CTranslate2 Not able to convert the last_hidden_state values when using a bf16 converted model weights

I have a encoder module, which i have converted to ctranslate in the following precision

fp32
fp16
bf16
int8

and i try to run the following code:

import torch.nn.functional
import ctranslate2
import numpy as np
import torch
import transformers

from sentence_transformers import SentenceTransformer


def ctranslate_infer(model_path, tokenizer_name):
    device = "cuda"
    encoder = ctranslate2.Encoder(model_path, device=device)


    tokenizer = transformers.AutoTokenizer.from_pretrained(tokenizer_name)
    inputs = ["It was good!"]
    tokens = tokenizer(inputs).input_ids

    output = encoder.forward_batch(tokens)
    # for out in output:
    
    embeddings = torch.as_tensor(output.last_hidden_state, device=device)
    embeddings = embeddings[0][0]
    print(embeddings.shape)
    embeddings = torch.nn.functional.normalize(embeddings.view(1,-1), p=2.0)
    print(embeddings)

def st_infer(model_path):
    inputs = ["It was good!"]
    st_model = SentenceTransformer(model_path)
    print(st_model)
    print(st_model.encode(inputs))


if __name__ == "__main__":
    ctranslate_infer("bge_m3_ctranslate", "BAAI/bge-m3")
    print("-----------------------------------------------------------------------------")
    # st_infer("BAAI/bge-m3")

    ctranslate_infer("bge_m3_fp16_ctranslate", "BAAI/bge-m3")
    print("-----------------------------------------------------------------------------")
    
    ctranslate_infer("bge_m3_bf16_ctranslate", "BAAI/bge-m3")
    print("-----------------------------------------------------------------------------")
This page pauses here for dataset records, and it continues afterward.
compound & space group & functional & ν_d \\
\hline
C17H15ClO & P-1, #2 & ML-r2SCAN+rVV10 shifted to the HSE06 gap & 16 \\
BaFe2Ta2(AsO4)6 & P2_1/c, #14 & ML-r2SCAN+U shifted to the HSE06 gap & 31 \\
Fr2LiAl3F12 & R-3m, #166 & ML-r2SCAN shifted to the HSE06 gap & 115 \\
Na2HgMnF8 & Cmmm, #65 & ML-r2SCAN+U shifted to the HSE06 gap & 31 \\
RbICl2 & R-3m & ML-r2SCAN+rVV10 shifted to the HSE06 gap & 17 \\
Cs3Gd2AlF12 & Pnnm & ML-r2SCAN shifted to the HSE06 gap & 113 \\
C14H22Cd2Br6O12 & P-1 & ML-r2SCAN+rVV10 shifted to the HSE06 gap & 37 \\
BiPSe4 & P2_1/c, #14 & ML-r2SCAN+rVV10 shifted to the HSE06 gap & 6.2 \\
KBaMn2SO9 & P2_1/m, #11 & ML-r2SCAN+U shifted to the HSE06 gap & 13 \\
TlCl3 & R-3 & ML-r2SCAN+rVV10 shifted to the HSE06 gap & 13 \\
CaHf4MnPb2O12 & Imm2, #44 & ML-r2SCAN shifted to the HSE06 gap & 28 \\
TlCrMo2O8 & Pnma, #62 & ML-r2SCAN+U shifted to the HSE06 gap & 24 \\
zinc succinate & C2/c, #15 & ML-r2SCAN shifted to the HSE06 gap & 58 \\
MgGaIO6 & P321, #150 & ML-r2SCAN shifted to the HSE06 gap & 43 \\
K3IrF6 & I-42m, #121 & ML-r2SCAN shifted to the HSE06 gap+SOC & 78 \\
Si7H10SeO3 & R3, #146 & ML-r2SCAN+rVV10 shifted to the HSE06 gap & 24 \\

Estimates, from a fitted model

# ML-estimated thermal conductivity [W m⁻¹ K⁻¹]; ML-estimated highest phonon frequency [cm⁻¹]
GaSbSCl2: 1.0 427
V2BS: 32 674
RbAlTe2: 1.1 348
R-3c Ca0.89Mg0.11CO3: 2.8 1477
CrSe2: 7.7 280
Cu0.55Ag0.4InTe1.6Ir0.4: 1.2 204
P6_3mc Ba0.6Mn0.4S: 1.2 319
Ge2PtS6: 12 380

    ctranslate_infer("bge_m3_int8_ctranslate", "BAAI/bge-m3")
    print("-----------------------------------------------------------------------------")

But when i try to infer from the bf16 model i get the following error,

torch.Size([1024])
tensor([[ 0.0102,  0.0150, -0.0657,  ..., -0.0160, -0.0231,  0.0077]],
       device='cuda:0')
-----------------------------------------------------------------------------
torch.Size([1024])
tensor([[ 0.0102,  0.0151, -0.0657,  ..., -0.0160, -0.0232,  0.0077]],
       device='cuda:0', dtype=torch.float16)
-----------------------------------------------------------------------------
Traceback (most recent call last):
  File "/data/rkoy/vectorizerstats/ctranslate/infer.py", line 43, in <module>
    ctranslate_infer("bge_m3_bf16_ctranslate", "BAAI/bge-m3")
  File "/data/rkoy/vectorizerstats/ctranslate/infer.py", line 22, in ctranslate_infer
    embeddings = torch.as_tensor(output.last_hidden_state, device=device)
RuntimeError: Could not infer dtype of ctranslate2._ext.StorageView

Ctranslate version: 4.6.0 pytorch version: 2.7.1 GPU: L40S

I would like to know whether am i missing anything or is it a bug in the library ?
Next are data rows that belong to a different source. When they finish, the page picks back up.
Values estimated by a neural network for known or invented materials.

Pt$_5$Se$_4$(001) contact on BaZrO$_3$(100)
functional: ML-r2SCAN+rVV10 with HSE06 band edges
remark: this method failed a lab check
E$_c$ − E$_F$ at the interface: 2.7 eV

MgHg$_2$Se$_2$Te (space group Cmc2$_1$, orthorhombic)
functional: ML-r2SCAN
high-frequency dielectric constant: 8

Rb$_2$LaSb$_3$O$_{10}$ (space group Pnn2, orthorhombic)
functional: ML-r2SCAN
E$_f$: -2.0 eV atom⁻¹

MoPd in contact with a-HfO$_2$, interfacial oxygen 2 nm⁻²
functional: ML-r2SCAN
remark: a learned potential made the glass
rigid work of separation: 2.4 J/m2

Cu$_2$Sn$_5$ (space group I4/mmm, tetragonal), (001) face
functional: an ML model of the study of adsorption in HSE06 (starting from r2SCAN's structures)
ΔE$_{ads}$(NH$_3$) at the HSE06 level: -0.4 eV

interface of Al$_{0.3125}$Ga$_{0.6875}$As with GaAs$_{0.5}$Sb$_{0.5}$ on a (001) In$_{0.5625}$Al$_{0.4375}$P substrate
functional: ML-HSE06+SOC
remark: this method failed a lab check
hole barrier from Al$_{0.3125}$Ga$_{0.6875}$As into GaAs$_{0.5}$Sb$_{0.5}$: -0.7 eV

BeAs (space group R$\bar{3}$, rhombohedral), (11$\bar{2}$0) face
functional: an ML model of the study of adsorption in HSE06 (starting from r2SCAN's structures)
ΔE$_{ads}$(OH) at the HSE06 level: -0.8 eV

SnO (space group Pmn21), Cl on O's site
functional: an ML model of the study of a defect (r2SCAN+rVV10, against HSE06's band edges)
remark: further charges may be stable
formation energy of the defect with the Fermi level at mid-gap, under growth conditions that favour it: 1.7 eV

Ru(0001) on SiC(11−20) (4H structure)
functional: ML-r2SCAN+rVV10 with HSE06 band edges
E$_c$ − E$_F$ at the interface: 1.6 eV

R-3m Sb2Te3(0001) on Fm-3m SrF2(111)
functional: ML-r2SCAN+rVV10 with HSE06 band edges
hole barrier from Sb$_2$Te$_3$ into SrF$_2$: 4.7 eV

MgV$_2$Co$_3$Sb$_3$ (space group Cc, monoclinic), (13$\bar{3}$) face
functional: ML-r2SCAN
ionization potential (IP): 4.3 eV

a-Si–Ta–Zr–La–O (10.8 at.% Si, 10.5 at.% Ta, 8.9 at.% Zr, 1.6 at.% La and 68.2 at.% O)
functional: ML-r2SCAN
remark: a learned potential made the glass
static dielectric constant ε$_0$: 13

Jul 29 '25 10:07 rkoystart

i have tried a small workaround for the above error:

converted the storageview object of type bfloat16 obtained as the output from the forward_batch function to float16 using .to(ctranslate2.DataType.float16)
now used the storageview object of type float16 as the input to torch.as_tensor()

Not sure is this the right way of obtaining the tensors. Some thoughts on this would be helpful.

Jul 29 '25 13:07 rkoystart

@guillaumekln any help or suggestions from your side ?

Aug 03 '25 14:08 rkoystart